◆ **TO DO**
Transcribe the stretch of entries below from the line with "[r2SCAN meta-GGA] monoclinic ordered" through the line with "[r2SCAN meta-GGA] La2NI2Cl", exactly and with both ends included; leave out all other lines.

-*-

First-principles data

Task: estimate the GW (G0W0 from PBE) result for Mg1 S1 Se1 Zn1 in Pmm2, No. 25 (+2% [001] uniaxial strain).
Answer: calculated band gap 3.05 eV

Task: estimate the DFT-PBEsol result for RbAgO in P4/nmm.
Answer: volume 24.9 Å³/atom
As measured, RbAgO (I-4m2) has a volume of 24.55 Å³/atom (diffraction).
First-principles data

Task: estimate the r²SCAN+D3(BJ) result for triclinic Zr2Sn3S5Se5 (P1, no. 1).
Answer: lattice parameter along the a axis 3.734 angstrom, lattice parameter b 6.096 angstrom and c lattice constant 16.42 angstrom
HSE06 hybrid DFT predicts that Ti₂O(PO₄)₂ (101) (P-1, No. 2) (terminated by O over O, P, 2 O, OP and 2 O, from the bulk band edges) has an electron affinity (EA) of 6.69 eV. r2SCAN meta-GGA gives BaVN₂ (021) (Cmce, No. 64) (terminated by VN₂ over BaV, from the bulk band edges) an electron affinity (EA) of 2.63 eV. r2SCAN meta-GGA gives La₃ONSe₂ (001) (C2/m, No. 12) (terminated by Se over La, from the bulk band edges) an electron affinity (EA) of 3.34 eV. HSE06 hybrid DFT gives RuOF₂ (001) (Immm, No. 71) (terminated by F over RuO, from the bulk band edges) an electron affinity (EA) of 5.68 eV. HSE06 hybrid DFT gives the (021) surface of KBaFeO3 (Cmce) (ending in Ba over O, from the bulk band edges) an electron affinity (EA) of -0.38 eV. HSE06 hybrid DFT gives KCuAlF₆ (001) (Pnma, No. 62) (terminated by K over 3 F, from the bulk band edges) an electron affinity (EA) of 3.20 eV. HSE06 hybrid DFT predicts that the (110) surface of Ca6NbO8 (Fm-3m) (ending in half a plane of Ca over 2 O, from the bulk band edges) has an electron affinity (EA) of 2.37 eV. r²SCAN+rVV10 predicts that K₆Na₃AlSb₄ (10-10) (P6₃/mmc, No. 194) (terminated by 2 Sb over 2 K, from the bulk band edges) has an electron affinity (EA) of 2.63 eV.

First-principles data

ordered Ca$_{0.5}$Sr$_{0.5}$TiO$_3$ (P4mm), biaxially strained by -1.5% in the (001) plane by DFT-PBE (remark: doubtful) -> orientationally averaged effective hole mass (harmonic average) 1.520 m₀
In$_2$Pd$_2$AuNi (P3m1), at the lattice parameters of NiAuCu$_2$In$_2$ by WC -> density of states N(E) averaged over approximately E$_F$ ± 0.2 eV 0.410 states/eV per atom
stannite-type SnFeCu$_2$Se$_4$, ε$_{biax}$ = +1.5% in the (001) plane, all other strains zero by DFT-r2SCAN -> magnetization M 0.00 μB per atom
AlHf$_2$Be$_2$Sb (P$\bar{6}$m2), biaxially strained by +1.6% in the (0001) plane by rVV10 -> density of states N(E) averaged over approximately E$_F$ ± 0.2 eV 0.196 states/eV per atom
HgZn5STe5 (P3m1) by DFT (LDA) -> mean atomic volume 26.5 Å3/atom
Sn$_4$Cu$_4$PdAu$_3$ (Amm2), -2.25% strain applied along the [100] axis by DFT-PBEsol -> density of states N(E) averaged over approximately E$_F$ ± 0.4 eV 0.296 states/eV per atom, uniaxial stress (tension positive) -3.275 GPa
TaNbO5 (Pmn21), +0.75% biaxial strain in the (010) plane by PET-MAD-S 1.6+D3(BJ) (machine-learned potential) -> mean atomic volume 14.0 Å3/atom
ordered Ta$_{1.5}$Nb$_{0.5}$O$_5$ (Pmm2) by GLLB-SC -> computed band-gap energy 3.95 eV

Calculated properties

We ran r²SCAN on HSE06 geometries on Mo on Hf's site in monoclinic HfO2 (P21/c) (charge -3, spin 1/2, about C1 symmetry, nucleus: Hf with 7 O at 1.99 to 2.29 Å, 3.89 Å from the atom with the most spin) (remark: hardly checked against measurements for such a metal; this charge is never the stable one; the isotropic part lacks core polarization) and found that its isotropic hyperfine coupling constant of ¹⁷⁷Hf is 6.61 MHz and its ¹⁷⁷Hf anisotropic hyperfine parameter b (A∥ = a + 2b) is 0.28 MHz.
First-principles data

Compound & Symmetry & Functional & Atomic volume [A^3/atom] \\
\hline
Na$_{6}$Cl$_{5}$I & Cmmm, #65 & DFT-PBEsol & 24 \\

{"formula": "2H-YCuO2", "sg": "P63/mmc", "case": "Au substituting for Cu, 1 in 8", "xc": "hybrid DFT (HSE06)", "calculated largest eigenvalue gap in the neighborhood of the Fermi level [eV]": 3.813, "calculated E_LUMO − E_HOMO [eV]": 3.813, "measured": "undoped YCuO2 (phase not stated): optical gap = 3.5 eV"}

Calculated properties

When the (0001) face of silver arsenide (Ag3As) [P6_3/mmc, No. 194] (7.2 Å thick layer) is calculated with RPBE, the work function is 4.48 eV.
When a sheet of 3R-TaS2 [R3m] (1 layer) is calculated with MS2, the work function is 6.09 eV. In the lab, TaS2 (P63/mmc) shows a work function of 5.6 eV.
When VSiC2(11-20) surface [R3m, No. 160] (4.6 Å thick layer) is calculated with GGA-PBE, the work function is 4.60 eV.
When a P_Se center in a sheet of NbSSe (8.33% P-doped) is calculated with GGA-PBEsol (remark: doubtful), the work function is 5.90 eV.
We ran DFT-LDA on a sheet of gray arsenic [R-3m, No. 166] (layer count 3) (remark: doubtful) and found that its work function is 4.39 eV. In experiments on As (R-3m), the work function is 3.75 eV (polycrystal, not well substantiated, photoelectric).
When a Si_Sb center (5-fold site) in a sheet of BiSbTe3 (1 out of 6) is calculated with GGA-PBEsol (remark: doubtful), the work function is 4.21 eV.
When the (010) face of copper germanium selenide (Cu2GeSe3) [Cc, No. 9] (6.0 Å thick layer) is calculated with GGA-PBE, the work function is 5.19 eV.
We ran PW91 on B33 NiZr(001) surface (4.1 Å thick layer) and found that its work function is 3.40 eV.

PET-OMat-S (machine-learned potential) gives orthorhombic intermetallic Fe₄Co₄Pt (space group Imm2, No. 44) (remark: doubtful: the cell and its end members may not have kept one structure) an energy of mixing from Co8Pt and Fe8Pt in the I4/mmm structure of 16.48 meV/atom.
Simulation summary

| compound | system | theory | remark | core-level Ru 3d5/2 binding energy (from the Fermi level, calibrated to one measured line) [eV] | core-level Ru 3d5/2 binding-energy shift (relative to the substrate's own line) [eV] |
|---|---|---|---|---|---|
| bare Ru(0001) surface | surface Ru atom (bonded to 9 Ru, and to I of the adsorbate; level with the adsorbate-free surface's top heavy atom; one of 3 alike) beside reacted HI (split into I (on Ru) and H (on Ru)), surface concentration Γ = 0.99 nm⁻² | PBEsol ΔSCF on r2SCAN+rVV10 geometries | its lab check passed, but had no case like this; other products may be lower | 279.73 | -0.26 |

{"compound": "SrMgBr4", "space_group": "P4/mmm", "method": "DFT-HSE06", "theoretical band gap [eV]": 2.97}
{"compound": "TiWN", "space_group": "Cm", "system": "under biaxial strain of -1.5% in the (001) plane", "method": "rev-vdW-DF2", "theoretical band gap [eV]": 0.00}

[r2SCAN meta-GGA] monoclinic K4HfTiO6 (Cm, monoclinic): electronic part of the relative permittivity at the r²SCAN level = 2.99
[r2SCAN meta-GGA] monoclinic ordered TlI1.5Br0.5 (C2/m, monoclinic): electronic part of the relative permittivity at the r²SCAN level = 6.58
[r2SCAN meta-GGA] tetragonal Ca2TiO4 (P42/ncm, tetragonal): electronic part of the relative permittivity at the r²SCAN level = 4.56
[r2SCAN meta-GGA] NaLi3Zn2Cl8 (P1): electronic part of the relative permittivity at the r²SCAN level = 2.52
[r2SCAN meta-GGA] Li2Pb2Te3 (R-3m): electronic part of the relative permittivity at the r²SCAN level = 11.53
[r2SCAN meta-GGA] La2NI2Cl (Ibam): electronic part of the relative permittivity at the r²SCAN level = 4.74
[r2SCAN meta-GGA] RbCu3Cl4 (I222): electronic part of the relative permittivity at the r²SCAN level = 3.45
[r2SCAN meta-GGA] trigonal CsScW2O8 (P-3m1, trigonal): electronic part of the relative permittivity at the r²SCAN level = 2.84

Calculated properties

Crystal  System  Functional  Remark  Defect level (0/-1) above EV of silicon [eV]
SiO2 on Si(001)  Si dangling bond (backed by three Si, a model of the Pb1 centre) with added O near the interface, 0.7 Å into the Si from interface 2  TASK  one site in one model; a lower structure may be missing; the passivant also bonds to other atoms; the defect moves or rebonds away from this site; a nearby site is lower; the same calculation in HSE06 missed its lab check  0.58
{"compound": "PrP3O9", "space_group": "C2221", "method": "HSE", "electronic dielectric constant": 2.57, "refractive index": 1.60, "refractive index anisotropy (Δn)": 0.052, "optical reflectivity at photon energies below Eg": 0.054, "electronic polarisability [Å³ per formula unit]": 14.6}
{"compound": "RbBiO2", "space_group": "C2/c", "system": "at a temperature of 300 K", "method": "r²SCAN", "intragrain lattice thermal conductivity along a for a grain size of 100 nm [W/mK]": 1.5, "lattice thermal conductivity κL of an individual 100 nm crystallite along the b axis [W/mK]": 0.64, "c-axis lattice thermal conductivity of a single 100 nm grain [W/mK]": 2.3}
{"compound": "CaV2O6", "space_group": "C2/m", "system": "holes", "method": "HSE06 + spin-orbit coupling", "thermoelectric power at 300 K and a carrier density of 1e+18 cm⁻³ [μV K⁻¹]": 761, "thermoelectric power at 300 K and a carrier density of 1e+19 cm⁻³ [μV K⁻¹]": 562, "thermoelectric power at 300 K and a carrier density of 1e+20 cm⁻³ [μV K⁻¹]": 364, "thermoelectric power at 300 K and a carrier density of 1e+21 cm⁻³ [μV K⁻¹]": 169}
{"compound": "ordered Ga0.5Al0.5N", "space_group": "P3m1", "method": "r²SCAN", "hole Fröhlich polaron binding energy [meV]": 140, "electron polaron binding energy (Fröhlich model) [meV]": 57}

Simulation summary

r²SCAN gives β-V₂Cu₂O₇ (C2/c, #15) a volume of 13.3 Å³/atom. Experiment gives V2Cu2O7 (C2/c) a volume of 13.30 Å³/atom (diffraction).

Task: estimate the DFT (LDA) result for hexagonal TaSi2 (11-20) (film 7.9 angstroms in thickness).
Answer: E_vac − EF 4.33 eV
In experiments on TaSi2 (P6222), the work function is 4.71 eV (298 K).

Task: estimate the PET-OMat-S (machine-learned potential) result for the point defect H_i[0] in orthorhombic Zn2CuPd6 (space group No. 69) (27-atom supercell, referenced to the pure elements).
Answer: formation energy E_f -0.08 eV

Task: estimate the DFT-r2SCAN result for a neutral Al-on-Pt antisite in Ba2Pt6AlP (space group R-3m) (30-atom cell, from the pure elements).
Answer: formation energy E_f 0.45 eV

Task: estimate the DFT (LDA) result for a (100) film of RhAs (about 11 Å thick, with Zr for the outermost As).
Answer: E_vac − EF 3.21 eV

Task: estimate the DFT-r2SCAN result for the point defect Pb_Ga in tetragonal GaPdCoTi (space group No. 119) (site fraction 1/8).
Answer: lattice parameter a 3.925 Å, cell parameter along the c axis 7.127 Å, mean distance between the dopant and its 12 nearest neighbours 2.780 Å and change in average atomic volume 2.251 %

Task: estimate the DFT-r2SCAN result for the point defect Al_Mn in tetragonal Mn2K2RbF7 (space group No. 139) (site fraction 1/4) (remark: not the ground state).
Answer: lattice parameter a 4.209 Å, cell parameter along the c axis 21.37 Å, mean distance between the dopant and its 6 nearest neighbours 1.824 Å and change in average atomic volume -0.857 %

Q: What does BEEF-vdW give for the point defect Rh_Co in tetragonal AlInCo2Ir2Hf2 (space group No. 115) (site fraction 1/8) (remark: doubtful: it includes the strain energy of another functional's geometry)?
A: The substitution energy is -0.90 eV.

Q: What does vdW-DF3-opt1 give for a neutral Sr vacancy in Sr2Ir3Rh (space group R-3m) (24-atom cell, from the pure elements) (remark: doubtful: it includes the strain energy of another functional's geometry)?
A: The formation energy E_f is 3.62 eV.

At the r²SCAN+SOC level, intermetallic LaRh2Li4 (I4/mmm) shows an energy of formation of -0.07 eV/atom. At the r²SCAN level, NbHfSi2CGe3 (Cm) shows a lowest optical phonon at the zone centre (negative if imaginary) of 59.70 cm⁻¹. According to GGA-PBEsol, zinc(II) oxide (P63mc) (remark: without LO-TO splitting) has a top optical phonon of 541 cm-1. According to PBEsol+D3, AgRbH2Cl4 (I222) has an energy of formation of -0.98 eV/atom. At the DD-RSH-CAM level, ordered Cs0.5Rb0.5MgSb (P4mm) shows a calculated smallest direct gap of 1.650 eV. At the RS-DDH level, Zn3In2O6 (R3m) shows a calculated smallest direct gap of 2.697 eV. As measured, Zn3In2O6 (lamellar, wurtzite-type ZnO slabs interspersed with InO3 lamella, R-3m) has a band gap of 2.6 eV. At the r²SCAN+SOC level, Al3AsSb2 (P63mc) (remark: doubtful: it includes the strain energy of another functional's geometry) shows an energy of formation of -0.34 eV/atom. At the WC level, Ca6Al2C (calcium aluminum carbide) (C2/m) shows a density of states within about 0.2 eV of the Fermi level of 1.170 states/eV per atom. At the LDA+U+SOC level, Sc2TiInO (scandium titanium indium oxide) (P4/mmm) (same cell size and shape as Sc2TiAlO) shows a net moment of 0.18 μB/atom. According to HISS, MgMoAu2 (P4/mmm) has a density of states within about 0.2 eV of the Fermi level of 0.391 states/eV per atom and a mean Fermi velocity of 6.805 10⁵ m/s. At the DFT-LDA level, SnBi4S7 (P-3m1) shows a lowest optical phonon at the zone centre (negative if imaginary) of 20.83 cm⁻¹. According to revM11, MgZrN2 (magnesium zirconium nitride) (I41/amd) (biaxially strained by -3% in the (001) plane, cell otherwise fixed) has a calculated band gap of 6.72 eV. At the r²SCAN+D3(BJ)-ATM level, InAlBaSe2Te2 (Ama2) shows a mean electron mass of 0.43 m_e. According to r²SCAN, GaCu2BTe4 (I-4) (uniaxial strain ∥ [100]: +1%) has a lowest optical phonon at the zone centre (negative if imaginary) of 62.68 cm⁻¹. According to MACE-MPA-0 (machine-learned potential), intermetallic Sr2Sc (I4/mmm) has a bulk modulus of 21 GPa. At the HSEsol level, RbInO2 (rubidium indium oxide) (R3m) shows a mean electron mass of 0.29 m_e.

First-principles data

Compound & Space group & System & Method & Result & experiment \\
\hline
2H-SiC & P63mc & +1.2% uniaxial strain along [1-100] & GGA-PBEsol & calculated energy band gap 2.11 eV & unstrained SiC (2H, P63mc): band gap = 3.2 eV \\
WVSn2S8 & C2/m & +0.75% uniaxial strain along [010] & GGA-PBEsol & volume 21.8 Å3/atom & - \\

With r2SCAN meta-GGA, we obtain for Ga₂Rh₉La₃Ge₄ (P-62m) a formation energy of -0.90 eV per atom.

With evGW0, we obtain for NaHSO4 (Cc) a computed band gap of 10.39 eV.

With r2SCAN meta-GGA, we obtain for Mn6IrGe (Fm-3m) a formation energy of -0.21 eV per atom.

With r2SCAN meta-GGA, we obtain for PbAgPt (Cmcm) a formation energy of -0.11 eV per atom.

With HSE06 hybrid DFT, we obtain for Sn₂Ag₂Te₃ (P-3m1) a computed band gap of 0.72 eV.

With r2SCAN meta-GGA, we obtain for ZrYNaS₄ (Imma) a density of 3.14 g/cm³, an energy above competing phases of 35 meV/atom and a cohesive energy of 5.20 eV/atom.

With r²SCAN+U, we obtain for rutile-type vanadium(II) fluoride a splitting of the conduction edge between the spins of 0.00 eV.

Calculations on Be₂LiKH₆ (I4/mmm) with r2SCAN meta-GGA yield a density of 1.05 g/cm³, an energy above competing phases of 26 meV/atom and a cohesive energy of 2.66 eV/atom.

Simulation summary

r2SCAN gives a (0001) slab of Al3 Ir1 (space group P6_3/mmc) (11.6 Å slab) a surface energy γ of 1.52 J/m^2. rev-vdW-DF2 gives a (11-20) slab of Al3 As5 B2 (space group R3m) (5.6 Å slab) (remark: doubtful: it includes the strain energy of another functional's geometry) a surface energy γ of 0.74 J/m^2. PBEsol predicts that a (100) slab of Pd1 Sn2 Sr1 Zn1 (space group P4/nmm) (4.5 Å slab) has a surface energy γ of 0.83 J/m^2. HSE06 predicts that a (100) slab of Co1 Ni1 Pd1 Pt1 (space group I-4m2) (3.8 Å slab) (remark: doubtful: it includes the strain energy of another functional's geometry) has a surface energy γ of 1.73 J/m^2. HSE06 gives a (11-20) slab of MgO (magnesium oxide) (space group P6_3mc) (8.1 Å slab) a surface energy γ of 1.42 J/m^2. Measurements on MgO (Fm-3m) find a surface energy of 1.2 J/m² (experimental). PBEsol predicts that a (010) slab of PtSn4-type IrSn4 (11.5 Å slab) has a surface energy γ of 0.69 J/m^2. r2SCAN+SOC gives the (10-11) surface of PtAu8Ag6 (space group R-3) (11.7 Å film) (remark: doubtful: it includes the strain energy of another functional's geometry) a surface energy γ of 0.99 J/m^2. MACE-MPA-0 (machine-learned potential) predicts that a (001) slab of Cu1 Mn1 Sr1 Te3 (space group P2_1/m) (9.0 Å slab) has a surface energy γ of 0.18 J/m^2. r2SCAN+rVV10 gives a (110) slab of Fe1 Pt1 Sc2 (space group P4/mmm) (9.0 Å slab) a surface energy γ of 1.59 J/m^2. r2SCAN+rVV10 predicts that a (010) slab of Ag6 Au2 Sb1 (space group Immm) (13.0 Å slab) has a surface energy γ of 1.20 J/m^2. r2SCAN predicts that a (11-20) slab of Al4 Cu1 Ni2 (space group R3m) (5.5 Å slab) has a surface energy γ of 1.49 J/m^2. PBEsol predicts that a (111) slab of fluorite-type uranium dinitride (9.0 Å slab) has a surface energy γ of 1.21 J/m^2.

Crystal; Space group; Case; Functional; Remark; Result
PdNiAg2; Pmmm, orthorhombic; NSP calculation; rSCAN; doubtful; near-Fermi-level density of states (DOS, window half-width ≈ 0.4 eV) 0.894 states/eV per atom
NaFeAs; P4/nmm, tetragonal; uniaxial strain ε = +2% along [001]; GGA-PBE; doubtful; computed band gap 0.00 eV
Ca3SiGe5; R3, rhombohedral; biaxially strained by -0.8% in the (0001) plane; GGA-PBE; -; "lattice parameter a 6.928 Å; cell parameter along the c axis 15.07 Å; theoretical density 4.068 g cm⁻³; mean NN distance 2.683 Å; distance from germanium to the closest atom in its first coordination shell 2.478 Å; maximum distance from Ge to its first-shell neighbors 2.559 Å"
Li2PbTiO4; I-4m2; at 4 GPa; GGA-PBE; doubtful: the gap is so narrow that the bands may be inverted; me* 0.82 m_e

-*-

◆ **ANSWER TO THIS TASK**
[r2SCAN meta-GGA] monoclinic ordered TlI1.5Br0.5 (C2/m, monoclinic): electronic part of the relative permittivity at the r²SCAN level = 6.58
[r2SCAN meta-GGA] tetragonal Ca2TiO4 (P42/ncm, tetragonal): electronic part of the relative permittivity at the r²SCAN level = 4.56
[r2SCAN meta-GGA] NaLi3Zn2Cl8 (P1): electronic part of the relative permittivity at the r²SCAN level = 2.52
[r2SCAN meta-GGA] Li2Pb2Te3 (R-3m): electronic part of the relative permittivity at the r²SCAN level = 11.53
[r2SCAN meta-GGA] La2NI2Cl (Ibam): electronic part of the relative permittivity at the r²SCAN level = 4.74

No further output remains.